Cabot’s management team, said Miller, “has been pretty transparent about their plans” to focus on the Marcellus, said Miller (see Shale Daily, Feb. 22b).

Armstrong said in the Susquehanna County area, “continued strong drilling and the performance that Cabot in particular is getting out of their drilling there has got them spurred on and I think they are very confident of their ability to continue to make cash flow and returns on their drilling acreage.” Northeastern Pennsylvania “happens to be a really sweet spot…even though it’s dry gas.”

The region also has been one of WPX Energy Inc.’s “key areas,” he said. WPX was spun off from Williams at the end of 2011 as an independent explorer. In addition, Carrizo’s volumes are backed financially through a joint venture with India’s Reliance Industries Ltd., he noted.

Williams remains “very conservative” relative to the company’s peers regarding natural gas liquids (NGL), Armstrong said. “In terms of our pricing forecast, we are going to be a very high crude-to-gas ratio, but a very low NGL-to-crude ratio. The result of that is a slight increase in NGL margins in 2012 just because we had such low crude oil earlier but a slightly lower NGL margin expectation in 2013.”

The NGL-to-crude ratio “is all the way down to 45% at midpoint and I would just say that we certainly are impacted by kind of what we are seeing in the current market, but as well, when you do have very high crude-to-gas ratios, you do tend to see that NGL-to-crude ratio is slipping…”

Current prices, Armstrong said, “are being impacted by continued cracker outages and we certainly expect to see that rebound some in the last half of 2012. On the propane side though it’s kind of hard to get away from the warm winter and the impact that’s had on natural gas. It’s kind of hard to get away from that end of the propane side and certainly a lot propane still in storage as we go into the shoulder months…I think what we’re trying to convey is that even with a conservative viewpoint toward NGL margins we are very comfortable with continuing to generate kind of cash flows and distributions and with plenty of adequate coverage with that more moderate picture.”

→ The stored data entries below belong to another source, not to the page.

Relaxed structures from a DFT study of F on O's site next to Si on Hf's site in HfO2 (Pca21)

They can include metastable forms and reference structures, such as a clean host or a free molecule. Learned potentials proposed many of the starting structures, and made any amorphous part.

A periodic cell (FHf47O95Si, charge +1), relaxed in HSE06:
144
Lattice="-5.245 -10.0681 5.0615 -5.245 5.0341 -10.1229 5.245 -5.0341 -10.1229" pbc="T T T"
Hf -0.169 -1.168 -17.702
O -1.407 -4.853 -16.458
O -1.389 0.191 -16.435
O -3.321 -2.904 -15.873
O -0.709 -2.18 -15.908
Hf -2.44 -6.217 -15.198
Hf 0.157 -3.87 -15.184
Hf -2.445 -1.186 -15.185
O -3.837 -5.236 -13.929
O -1.212 -4.867 -13.935
O -3.837 -0.196 -13.925
O -1.208 0.174 -13.901
O -4.539 -7.908 -13.369
O -1.901 -7.222 -13.394
O 0.707 -2.857 -13.381
O -4.565 -2.846 -13.413
O -1.907 -2.179 -13.365
Hf -0.155 -6.238 -12.665
Hf -2.795 -3.858 -12.664
Hf 2.448 -3.869 -12.65
Hf -2.822 1.168 -12.651
Hf -2.808 -8.881 -12.643
Hf -5.403 -6.256 -12.609
Hf -0.171 -1.186 -12.643
O -4.029 -10.262 -11.364
O -1.432 -9.876 -11.355
O -4.033 -5.212 -11.401
O 1.218 -5.218 -11.395
O -1.401 -4.848 -11.435
O 3.829 -4.83 -11.372
O -4.063 -0.193 -11.391
O -1.437 0.169 -11.37
O -0.699 -7.208 -10.862
O -3.33 -2.859 -10.877
O 1.909 -2.825 -10.864
O -6.005 -2.236 -10.927
O -3.337 -7.888 -10.846
O -5.949 -7.234 -10.813
O -0.7 -2.151 -10.829
O -3.328 2.159 -10.835
Hf -2.483 -11.249 -10.08
Hf -5.067 -8.907 -10.087
Hf 0.199 -8.86 -10.101
Hf -2.45 -6.19 -10.143
Hf 2.797 -6.214 -10.121
Hf -5.062 -3.853 -10.093
Hf 0.176 -3.85 -10.146
Hf -2.477 -1.216 -10.086
Hf -5.082 1.18 -10.109
O -3.821 -5.234 -8.881
O 1.398 -5.209 -8.869
O -1.219 -4.843 -8.938
O -3.83 -0.169 -8.86
O -6.458 0.179 -8.857
O -3.82 -10.239 -8.825
O -1.221 -9.857 -8.828
O -6.455 -4.845 -8.832
O 4.028 -4.844 -8.848
O -1.198 0.192 -8.832
O -4.509 -2.814 -8.379
O -1.92 -12.231 -8.293
O -4.51 -7.898 -8.259
O 0.724 -7.873 -8.315
O -7.154 -7.23 -8.298
O -1.887 -7.191 -8.318
O 3.337 -7.204 -8.309
O 0.719 -2.859 -8.33
O -7.157 -2.187 -8.339
O -1.921 -2.176 -8.286
O -4.53 2.182 -8.308
Hf -0.177 -11.244 -7.586
Hf -2.753 -8.852 -7.589
Hf 2.45 -8.882 -7.589
Hf -5.404 -6.189 -7.578
Hf -0.174 -6.11 -7.643
Hf -8.038 -3.864 -7.578
Hf 2.457 -3.874 -7.574
Hf -5.407 -1.174 -7.608
Hf -0.19 -1.224 -7.559
Hf -2.806 1.169 -7.568

Relaxed structures from a DFT study of one Sc atom on free-standing graphene with a four-atom hole (one C and its three neighbours) whose 6 rim atoms each carry one H

They can include metastable forms and reference structures, such as a clean host or a free molecule. Learned potentials proposed many of the starting structures, and made any amorphous part.

A slab (C68H6Sc, net moment 1 μB), relaxed in r2SCAN+rVV10:
75
Lattice="14.7285 0 0 -7.3642 12.7552 0 0 0 14" pbc="T T F"
H -6.277 11.015 5.474
H -5.331 12.694 5.524
C 2.575 0.128 6.44
C 8.545 10.439 6.383
H 6.105 11.54 6.635
H 0.414 1.692 6.692
C -4.901 9.843 6.758
C -3.624 12.067 6.788
C 2.516 1.491 6.943
C 7.329 9.814 6.883
C -3.678 10.62 6.874
C 1.315 2.179 7.043
C 6.134 10.515 6.988
C 9.833 8.461 7.129
C 7.363 8.446 7.248
C -2.45 9.91 7.193
C -2.424 12.753 7.16
C 4.937 1.418 7.3
C 3.72 2.144 7.3
C -3.676 7.775 7.321
C 8.601 7.754 7.26
C -2.449 8.496 7.327
C -1.225 10.617 7.329
C -1.216 12.04 7.332
C 4.924 9.909 7.413
C 7.37 1.409 7.531
C 6.146 2.117 7.478
C 1.237 3.53 7.465
C 3.695 3.54 7.508
C 7.367 5.657 7.547
C 9.823 5.656 7.522
C 8.598 6.36 7.452
C 11.05 6.365 7.488
C -1.223 7.785 7.494
C 6.141 7.774 7.465
C 0.004 8.495 7.526
C 4.917 8.491 7.518
C 0.006 9.912 7.487
C 0.006 12.748 7.491
C 8.584 2.121 7.637
C 6.142 3.535 7.565
C 8.59 3.536 7.625
C 2.463 4.244 7.562
C 4.92 4.247 7.59
C 7.365 4.243 7.591
C 9.813 4.249 7.637
C -2.453 5.659 7.606
C 4.916 5.659 7.632
C -1.224 6.368 7.605
C 1.233 6.366 7.631
C 6.141 6.361 7.567
C 1.234 7.785 7.599
C 3.689 7.786 7.629
C 2.464 8.496 7.61
C 2.475 9.921 7.624
C 1.233 10.621 7.585
C 3.706 10.629 7.645
C 1.232 12.04 7.59
C 9.805 1.415 7.748
C 0.005 4.225 7.69
C 12.265 4.251 7.75
C 0.003 5.644 7.657
C 2.461 5.661 7.653
C 3.688 6.369 7.658
C 2.447 12.752 7.728
C 11.034 3.546 7.756
C 11.01 2.139 7.864
C -1.24 3.526 7.897
C 3.688 12.055 7.862
Sc -5.64 11.709 8.011
C 12.214 1.444 8.148
C 12.18 0.042 8.213
C 13.407 2.177 8.241
H -0.423 1.647 8.526
H 5.726 12.282 8.485

A slab (C68H6Sc, net moment 1 μB), relaxed in r2SCAN+rVV10:
75
Lattice="14.7285 0 0 -7.3642 12.7552 0 0 0 14" pbc="T T F"
H -6.125 11.435 5.221
C 8.631 10.445 5.649
H 6.179 11.535 5.576
C 7.402 9.802 5.872
C 6.173 10.491 5.859
C -4.877 9.873 6.027
C 7.412 8.432 6.233
C -3.65 10.611 6.218
C 8.644 7.75 6.327
C -4.863 8.464 6.269
C -2.423 9.908 6.326
C 4.986 9.893 6.268
C -3.636 7.775 6.418
C 6.187 7.756 6.408
C -2.407 8.486 6.4
C 4.966 8.472 6.424
C -1.183 10.612 6.395
C -3.644 12.038 6.395
C -1.176 12.031 6.401
C -2.397 12.742 6.426
C 4.981 1.402 6.534
C 7.424 1.397 6.531
C 7.417 5.644 6.541
C 6.19 6.347 6.536
C 8.644 6.346 6.493
C -1.181 7.784 6.517
C 3.738 7.776 6.546
C 0.048 8.487 6.504
C 2.507 8.487 6.511
C 0.044 9.902 6.454
C 2.514 9.907 6.472
C 1.279 10.607 6.477
C 3.75 10.627 6.478
C 1.276 12.022 6.487
C 0.053 12.737 6.461
C 2.563 0.029 6.606
C 2.555 1.423 6.641
C 9.873 1.395 6.622
H 0.454 1.55 6.556
C 3.775 2.129 6.615
C 6.205 2.109 6.555
C 8.649 2.108 6.588
C 11.118 2.114 6.606
C 6.195 3.525 6.591
C 8.644 3.526 6.589
C 4.973 4.24 6.632
C 7.421 4.23 6.576
C 4.966 5.651 6.618
C 9.869 5.652 6.584
C -3.636 6.367 6.558
C 3.735 6.361 6.634
C 1.277 7.776 6.559
C 2.5 12.72 6.603
C 1.35 2.13 6.688
C 3.747 3.536 6.672
C 9.867 4.237 6.657
C 0.041 5.647 6.741
C -2.407 5.672 6.676
C 2.508 5.652 6.709
C -1.177 6.37 6.655
C 1.273 6.357 6.668
C 3.728 12.014 6.719
C 1.285 3.508 6.818
C 11.092 3.541 6.777
C 2.514 4.238 6.759
H -5.741 12.293 6.786
C 12.33 1.411 6.885
C 0.025 4.225 6.911
C -2.408 4.274 6.853
C -1.21 3.572 7.107
C 12.21 0.035 7.208
H 5.74 12.27 7.524
C 13.315 2.203 7.573
H -0.582 1.669 8.008
Sc 11.362 1.704 8.779

A slab (C68H6Sc, net moment 1 μB), relaxed in r2SCAN+rVV10:
75
Lattice="14.7285 0 0 -7.3642 12.7552 0 0 0 14" pbc="T T F"
H -6.322 11.223 5.449
H -5.581 12.581 5.578
H 5.967 11.348 5.852
H 0.468 1.81 6.029
C 2.6 0.146 6.192
C 8.528 10.444 6.182
C -4.921 9.887 6.458
C -3.687 10.628 6.469
C -3.658 12.076 6.454
C 2.544 1.5 6.562
C 1.333 2.212 6.571
C 7.332 9.819 6.573
C 6.103 10.522 6.579
C -2.466 9.924 6.72
C 4.926 0.004 6.799
C 9.823 8.493 6.81
C -3.678 7.79 6.915
C -2.453 8.503 6.865
C -1.23 10.623 6.862
C -1.222 12.044 6.907
C 4.937 1.417 6.974
C 3.731 2.153 6.965
C 1.248 3.538 7.022
C -1.229 7.794 7.012
C 8.604 7.782 6.995
C -0.002 8.498 7.047
C 7.365 8.466 6.999
C -0.009 9.914 7.011
C 4.907 9.905 7.032
C 7.377 1.409 7.145
C 6.157 2.12 7.139
C -2.446 5.663 7.138
C -3.674 6.374 7.071
C -1.224 6.374 7.121
C 1.222 10.621 7.119
C 1.229 12.036 7.13
C 0.004 12.748 7.061
Sc 7.009 12.746 7.08
C 8.604 2.118 7.233
C 3.705 3.549 7.17
C 6.153 3.538 7.241
C 8.606 3.536 7.249
C 0.003 4.235 7.211
C 2.471 4.249 7.194
C 9.832 4.246 7.236
C 0.002 5.656 7.177
C 7.379 5.665 7.25
C 9.832 5.664 7.154
C 1.23 6.371 7.194
C 8.607 6.372 7.152
C 1.226 7.787 7.152
C 6.143 7.783 7.188
C 2.453 8.495 7.199
C 4.911 8.496 7.204
C 2.453 9.915 7.183
C 3.683 10.625 7.219
C 9.825 1.409 7.299
C 11.055 3.536 7.298
C -2.441 4.247 7.278
C 7.379 4.247 7.262
C 4.93 4.253 7.274
C 2.46 5.665 7.277
C 4.921 5.666 7.326
C 3.687 6.374 7.324
C 6.148 6.371 7.284
C 3.682 7.791 7.284
C 2.455 12.739 7.276
C 11.042 2.124 7.377
C -1.218 3.537 7.406
C 3.672 12.032 7.416
C 12.245 1.427 7.711
C 12.208 0.006 7.808
C 13.45 2.153 7.786
H -0.448 1.795 8.414
H 5.492 12.258 8.551

A slab (C68H6Sc, net moment 1 μB), relaxed in r2SCAN+rVV10:
75
Lattice="14.7285 0 0 -7.3642 12.7552 0 0 0 14" pbc="T T F"
H -5.391 12.627 5.536
H -6.292 11.101 5.573
H 0.42 1.783 6.339
C 2.561 0.096 6.428
H 6.028 11.506 6.414
C 8.553 10.497 6.475
C -4.896 9.88 6.72
C -3.66 10.616 6.734
C -3.635 12.052 6.696
C 2.51 1.475 6.817
C 1.299 2.171 6.875
C 7.338 9.849 6.879
C 6.13 10.544 6.938
C -2.445 9.914 7.005
C -2.444 12.744 7.028
C -4.897 8.502 7.053
C 4.919 1.415 7.181
C 3.708 2.139 7.191
C -3.672 7.794 7.181
C 8.597 7.789 7.216
C -2.445 8.499 7.156
C 7.365 8.476 7.243
C -1.219 10.622 7.157
C -1.22 12.036 7.176
C 6.133 2.123 7.332
C 1.225 3.536 7.291
C -3.681 6.38 7.327
C -1.221 7.788 7.319
C 0.007 9.917 7.329
C 4.912 9.925 7.35
Sc -6.868 12.502 7.338
C -0.002 12.751 7.331
C 7.36 1.415 7.37
C 3.686 3.543 7.367
C 6.132 3.541 7.419
C 2.452 4.248 7.406
C 4.908 4.252 7.45
C 7.357 4.255 7.447
C -2.457 5.669 7.416
C 7.362 5.674 7.435
C 9.817 5.673 7.374
C -1.226 6.375 7.423
C 8.591 6.382 7.353
C 6.138 7.791 7.412
C 0.006 8.499 7.365
C 1.227 10.627 7.45
C 1.223 12.047 7.439
C 8.573 2.131 7.465
C 8.58 3.549 7.46
C 0.001 4.232 7.502
C 9.805 4.264 7.463
C 12.257 4.259 7.548
C 0.001 5.652 7.48
C 2.453 5.664 7.507
C 4.908 5.668 7.511
C 1.228 6.371 7.476
C 3.682 6.375 7.54
C 6.135 6.377 7.473
C 1.23 7.792 7.455
C 3.683 7.796 7.534
C 2.458 8.504 7.5
C 4.91 8.506 7.455
C 2.466 9.926 7.519
C 9.801 0.009 7.577
C 9.795 1.425 7.577
C 11.028 3.558 7.564
C 3.695 10.636 7.555
C 11.003 2.15 7.684
C -1.247 3.536 7.698
C 3.674 12.067 7.742
C 12.202 1.459 7.993
C 12.158 0.061 8.097
C 13.396 2.194 8.064
H -0.431 1.707 8.434
H 5.67 12.286 8.464

A slab (C68H6), relaxed in r2SCAN+rVV10:
74
Lattice="14.7285 0 0 -7.3642 12.7552 0 0 0 14" pbc="T T F"
H -5.619 12.377 5.618
H 0.415 1.663 6.048
C 2.6 0.088 6.08
C 2.531 1.472 6.333
C 1.316 2.184 6.344
C -3.657 12.068 6.467
C 4.929 0.005 6.721
C 3.724 2.147 6.692
C -3.685 10.637 6.653
C 4.932 1.423 6.776
C 1.237 3.518 6.771
C -4.923 9.916 6.801
C -2.464 9.924 6.794
H 6.19 11.606 6.816
C 6.146 2.125 6.938
C 3.695 3.546 6.867
C 2.462 4.244 6.902
C 11.045 6.365 6.946
C -3.683 7.782 6.867
C 8.595 7.77 6.947
C -2.458 8.498 6.879
C 9.818 8.486 6.85
C -1.226 10.626 6.883
C -1.224 12.044 6.887
C 7.362 1.414 7.031
C 6.14 3.539 6.987
C -0.001 4.214 7.024
C 4.915 4.248 6.984
C 7.362 4.246 7.03
C -0.002 5.636 7.025
C -2.458 5.654 7.014
C 2.454 5.654 7.036
C 7.363 5.658 7.024
C 9.818 5.657 6.988
C -1.229 6.362 7.016
C 1.226 6.362 7.032
C 8.593 6.359 6.985
C -1.23 7.784 6.971
C -0.002 8.495 7.022
C 7.362 8.451 7.004
C -0.002 9.916 7.022
C 7.361 9.859 6.993
C 6.146 10.548 7.012
C 8.575 10.549 6.97
C -0.002 12.752 7.027
C 8.578 2.125 7.125
C 8.586 3.539 7.076
C 9.81 4.248 7.076
C 4.907 5.658 7.062
C 3.679 6.365 7.099
C 6.132 6.359 7.056
C 1.227 7.784 7.073
C 6.129 7.77 7.074
C 11.031 3.546 7.19
C 12.264 4.244 7.151
C 3.679 7.782 7.167
C 2.454 8.497 7.156
C 4.906 8.487 7.168
C 2.461 9.924 7.238
C 4.918 9.916 7.204
C 1.222 10.625 7.159
H -6.202 11.607 7.155
C 1.22 12.044 7.161
C 9.796 0.005 7.324
C 9.793 1.422 7.279
C -1.239 3.518 7.276
C 11.002 2.146 7.36
C 3.683 10.636 7.366
C 3.657 12.066 7.56
C 12.198 1.468 7.703
C 13.412 2.181 7.694
C 12.132 0.082 7.94
H -0.414 1.659 7.983
H 5.63 12.364 8.382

Next year “is much harder to call at this point,” said the CEO. “I would just [say] there are a lot of new projects coming on, particularly in the last half of ’13 and there are a lot of new projects coming on that will unlock a lot of NGL product that’s going to be working hard to find its way in the new markets. And so we think [2013 is] maybe a bit of a transitional year there as we have a lot of new NGL supplies coming on in the market.”